The thing that sometimes makes me nuts is that super talented chef-types sometimes make things really complicated for your average Joe Schmo home cook. It is funny because the point of many cookbooks and food shows it to teach people how to cook, to inspire them. Instead I think the more complicated food becomes the less likely it is that people who don’t cook, will ever try. I am thinking a lot about this for my next Emilie in the Kitchen session.
I am going to teach Emilie how to roast a chicken. Roasted chicken is one of my go to, guaranteed boy eat, weeknight meal and Emilie needs it in her repertoire. I don’t use recipes when I cook myself but when I teach someone how to cook, I use them as guides. That is where my frustration with book authors and TV food hosts comes in. All the stuffing and rubbing and tying up chefs do to chicken makes the process so much more complicated than it needs to be. Rubbing with butter and stuffing with herbs and trussing makes really good bird but it isn’t like not doing those things is going to make a crappy one. And a new cook isn’t going to have a veggie drawer full of fresh herbs or trussing twine just laying around! A good chicken, salt and pepper are really all you need.
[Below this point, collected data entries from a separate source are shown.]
Relaxed surfaces of Rb2Mg7Mo12O32 (P-3m1)

Miller indices refer to the conventional cell with roughly a = 5.8 Å, c = 22.1 Å. A slab's termination, or an adsorbate's site, needn't be the most stable one. Unless it was free, the lattice is the bulk crystal's, which may come from another functional.

A (10-10) slab (21 Mg, 36 Mo, 96 O and 6 Rb atoms), relaxed in r2SCAN with the first 85 atoms held:
159
Lattice="5.7856 0 0 0 22.1177 0 0 0 32.6016" pbc="T T F"
O 1.319 3.582 12.199
O 4.466 3.582 12.199
Mo 2.893 14.514 12.75
O 2.893 1.253 12.946
O 2.893 8.779 12.902
O 0 1.442 12.96
Mg 0 5.002 12.96
O 0 8.579 12.96
Rb 0 11.275 12.96
Mg 0 16.321 12.96
O 0 18.28 12.96
O 2.893 18.535 13.107
O 1.324 6.42 13.725
O 4.461 6.42 13.725
Mo 1.276 19.736 13.697
Mo 4.51 19.736 13.697
Mo 1.617 2.382 13.894
Mo 4.169 2.382 13.894
O 1.568 15.698 13.866
O 4.217 15.698 13.866
O 0 3.582 14.484
O 2.893 3.838 14.631
Mg 2.893 5.797 14.631
Rb 2.893 10.843 14.631
O 2.893 13.538 14.631
Mg 2.893 17.115 14.631
O 2.893 20.675 14.631
O 0 20.865 14.645
O 0 13.339 14.689
Mo 0 7.604 14.841
O 1.574 18.535 15.392
O 4.212 18.535 15.392
O 1.434 1.253 15.473
O 4.352 1.253 15.473
O 1.396 8.779 15.495
O 4.39 8.779 15.495
Mo 1.264 14.514 15.571
Mo 4.522 14.514 15.571
Mo 2.893 2.382 16.104
O 2.893 15.698 16.16
Mg 0 0 16.301
Mg 0 4.187 16.301
O 0 6.137 16.301
O 0 15.981 16.301
Mg 0 17.931 16.301
O 2.893 6.42 16.442
Mo 2.893 19.736 16.498
Mo 1.264 7.604 17.031
Mo 4.522 7.604 17.031
O 1.396 13.339 17.107
O 4.39 13.339 17.107
O 1.434 20.865 17.129
O 4.352 20.865 17.129
O 1.574 3.582 17.209
O 4.212 3.582 17.209
Mo 0 14.514 17.76
O 0 8.779 17.913
O 0 1.253 17.956
O 2.893 1.442 17.971
Mg 2.893 5.002 17.971
O 2.893 8.579 17.971
Rb 2.893 11.275 17.971
Mg 2.893 16.321 17.971
O 2.893 18.28 17.971
O 0 18.535 18.118
O 1.568 6.42 18.736
O 4.217 6.42 18.736
Mo 1.617 19.736 18.708
Mo 4.169 19.736 18.708
Mo 1.276 2.382 18.904
Mo 4.51 2.382 18.904
O 1.324 15.698 18.877
O 4.461 15.698 18.877
O 2.893 3.582 19.494
O 0 3.838 19.641
Mg 0 5.797 19.641
Rb 0 10.843 19.641
O 0 13.538 19.641
Mg 0 17.115 19.641
O 0 20.675 19.641
O 2.893 13.339 19.7
O 2.893 20.865 19.656
Mo 2.893 7.604 19.852
O 1.319 18.535 20.403
O 4.466 18.535 20.403
O 2.893 18.408 7.741
Mg 2.893 16.507 8.039
O 0 18.603 8.096
O 1.446 15.756 8.942
O 4.339 15.756 8.942
Mo 1.658 19.568 8.865
Mo 4.127 19.568 8.865
Rb 0 10.972 9.163
Mg 0 16.968 9.478
O 2.893 20.96 9.536
O 2.893 13.266 9.614
O 0 20.632 9.642
O 0 13.475 9.798
Mo 2.893 7.645 9.962
O 1.438 8.721 10.346
O 4.347 8.721 10.346
O 1.462 1.483 10.428
O 4.323 1.483 10.428
Mo 1.613 14.505 10.429
Mo 4.172 14.505 10.429
O 1.313 18.5 10.451
O 4.473 18.5 10.451
O 0 15.702 11.143
Mg 2.893 0.093 11.171
Mo 0 2.108 11.161
O 2.893 6.07 11.214
Mg 2.893 4.101 11.272
O 2.893 15.936 11.315
Mg 2.893 17.833 11.329
O 0 6.474 11.462
Mo 0 19.751 11.51
Mo 1.589 7.57 12.043
Mo 4.197 7.57 12.043
O 1.464 20.884 12.114
O 4.322 20.884 12.114
O 1.477 13.434 12.156
O 4.309 13.434 12.156
O 1.477 8.684 20.446
O 4.309 8.684 20.446
O 1.464 1.234 20.488
O 4.322 1.234 20.488
Mo 1.589 14.547 20.559
Mo 4.197 14.547 20.559
Mo 0 2.367 21.091
O 0 15.644 21.14
Mg 2.893 4.284 21.272
O 2.893 6.182 21.286
Mg 2.893 18.016 21.33
O 2.893 16.048 21.387
Mo 0 20.01 21.441
Mg 2.893 22.025 21.43
O 0 6.415 21.459
O 1.313 3.617 22.151
O 4.473 3.617 22.151
Mo 1.613 7.613 22.172
Mo 4.172 7.613 22.172
O 1.462 20.635 22.173
O 4.323 20.635 22.173
O 1.438 13.397 22.255
O 4.347 13.397 22.255
Mo 2.893 14.473 22.64
O 0 8.643 22.804
O 0 1.486 22.96
O 2.893 8.852 22.988
O 2.893 1.157 23.066
Mg 0 5.149 23.123
Rb 0 11.145 23.439
Mo 1.658 2.549 23.737
Mo 4.127 2.549 23.737
O 1.446 6.362 23.66
O 4.339 6.362 23.66
O 0 3.515 24.505
Mg 2.893 5.61 24.562
O 2.893 3.71 24.861

A (10-13) slab (21 Mg, 36 Mo, 96 O and 6 Rb atoms), relaxed in r2SCAN with the first 61 atoms held:
159
Lattice="5.7856 0 0 2.8928 26.742 0 0 0 28.4347" pbc="T T F"
O 5.786 20.855 12.025
O 2.893 6.157 12.133
O 5.786 11.938 12.094
O 2.893 21.004 12.144
O 5.786 24.031 12.147
O 5.786 6.355 12.197
O 2.893 12.136 12.158
Mg 5.786 15.376 12.34
O 2.893 24.18 12.265
Mg 2.893 0.647 12.427
O 1.568 14.352 12.739
O 4.217 14.352 12.739
O 4.212 26.378 12.838
O 7.359 26.378 12.838
Mo 5.786 19.029 13.041
Mo 2.893 4.293 13.14
O 5.786 16.996 13.441
O 2.893 2.259 13.523
Mo 4.522 12.414 13.484
Mo 7.05 12.414 13.484
Rb 2.893 8.386 13.648
Mo 4.51 24.432 13.565
Mo 7.062 24.432 13.565
O 2.893 17.125 13.706
O 5.786 2.414 13.798
O 1.396 10.579 14.094
O 4.39 10.579 14.094
Mg 2.893 15.095 14.168
O 4.327 19.608 14.198
O 7.245 19.608 14.198
Mg 2.893 21.109 14.217
O 4.327 22.611 14.237
O 7.245 22.611 14.237
Mg 5.786 0.382 14.266
O 1.497 4.897 14.341
O 4.289 4.897 14.341
O 2.893 13.062 14.636
O 2.893 25.094 14.728
Rb 5.786 7.09 14.787
O 5.786 13.217 14.912
Mo 4.51 17.787 14.869
Mo 7.062 17.787 14.869
Mo 1.629 3.063 14.951
Mo 4.157 3.063 14.951
O 5.786 25.222 14.993
Mo 5.786 11.183 15.294
Mo 5.786 23.19 15.393
O 4.212 15.841 15.596
O 7.359 15.841 15.596
O 1.324 1.125 15.696
O 4.461 1.125 15.696
Mg 5.786 14.83 16.008
Mg 2.893 0.1 16.094
O 2.893 9.122 16.238
O 2.893 18.039 16.169
O 5.786 3.341 16.277
O 2.893 3.538 16.341
O 5.786 9.32 16.302
O 5.786 18.188 16.288
O 2.893 21.215 16.291
O 5.786 21.363 16.409
O 5.786 8.663 7.853
O 5.786 0.235 8.002
O 2.893 14.854 7.989
O 2.893 0.139 8.35
Mg 2.893 18.204 8.34
Mg 5.786 3.644 8.569
Rb 5.786 11.545 8.681
O 4.393 17.152 8.678
O 7.178 17.152 8.678
O 1.454 2.505 8.883
O 4.332 2.505 8.883
O 2.893 19.947 9.145
Mo 2.893 21.948 9.111
O 5.786 5.474 9.153
Mo 5.786 7.533 9.239
Mo 1.313 0.649 9.36
Mo 4.472 0.649 9.36
Mo 1.681 15.354 9.384
Mo 4.105 15.354 9.384
O 5.786 20.007 9.596
O 2.893 5.387 9.684
O 1.501 13.448 9.934
O 4.285 13.448 9.934
Mg 5.786 17.941 9.893
O 4.458 22.506 9.959
O 7.113 22.506 9.959
Mg 2.893 3.283 10.062
O 4.332 25.443 10.098
O 7.239 25.443 10.098
Mg 5.786 24.063 10.207
O 1.393 7.928 10.419
O 4.392 7.928 10.419
Rb 2.893 10.166 10.433
O 5.786 15.888 10.498
O 2.893 1.172 10.612
Mo 4.215 20.605 10.717
Mo 7.356 20.605 10.717
Mo 1.302 5.956 10.793
Mo 4.484 5.956 10.793
O 5.786 1.294 10.89
O 2.893 16.051 10.856
Mo 2.893 13.977 11.165
Mo 2.893 26.008 11.215
O 4.459 18.685 11.422
O 7.112 18.685 11.422
O 1.561 3.985 11.534
O 4.224 3.985 11.534
Mg 5.786 2.954 11.946
Mg 2.893 17.697 11.89
Mg 2.893 12.522 16.489
Mg 2.893 24.522 16.544
O 1.332 11.492 16.901
O 4.454 11.492 16.901
O 4.459 23.534 17.013
O 7.112 23.534 17.013
Mo 2.893 16.211 17.219
Mo 5.786 1.499 17.27
O 2.893 14.183 17.545
Mo 1.591 9.521 17.641
Mo 4.195 9.521 17.641
O 2.893 26.167 17.578
Mo 4.215 21.614 17.718
Mo 7.356 21.614 17.718
O 5.786 14.305 17.823
O 5.786 26.331 17.936
Rb 5.786 5.311 18.002
O 1.5 7.549 18.016
O 4.286 7.549 18.016
Mg 5.786 18.156 18.227
O 4.332 16.776 18.336
O 7.239 16.776 18.336
Mg 5.786 12.194 18.372
O 1.392 2.029 18.501
O 4.393 2.029 18.501
O 4.458 19.712 18.475
O 7.113 19.712 18.475
Mg 5.786 24.278 18.542
O 5.786 10.089 18.75
O 5.786 22.212 18.838
Mo 1.212 0.123 19.051
Mo 4.574 0.123 19.051
Mo 4.206 14.828 19.075
Mo 7.365 14.828 19.075
Mo 2.893 7.944 19.196
O 2.893 10.002 19.282
Mo 2.893 20.271 19.324
O 2.893 22.272 19.29
O 1.439 12.972 19.552
O 4.347 12.972 19.552
Rb 2.893 3.931 19.754
O 4.393 25.067 19.757
O 7.178 25.067 19.757
Mg 2.893 11.833 19.865
O 5.786 15.338 20.085
Mg 2.893 24.015 20.095
O 5.786 0.623 20.446
O 2.893 15.241 20.433
O 2.893 6.814 20.582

I spend money on my birds. My farmer friend sells excellent ones at the market but if I can’t get there I buy organic. I am not an organic only person but in the chicken department, I am. A few dollars more is worth it. I also do whole birds instead of pieces because the skin and bones add flavor and keep moisture in. Those frozen, skinless, boneless boobies have nothing on my whole birds.
Pre-heat your oven to 400.
Take one 3-4 pound organic chicken and salt and pepper it inside and out.
Place on a an oven proof pan and throw it in the oven.
After an hour, the bird should have golden, crispy skin. I eyeball it for doneness, but use a thermometer if you like. Before you cut into it let it sit on the counter for ten minutes to let it rest. Sounds funny, but it is worth it and it doesn’t get cold in that amount of time. The bird I made this week didn’t look as pretty as the cookbooks (look at those drums!) or Food Network ones but in an hour I had a super fantastic chicken on my table and leftovers to make soup and lunches for the rest of the week. There are a million and a half things you can do to a chicken but if those things prevent you from doing it yourself then they are not worth it and in this case, unnecessary.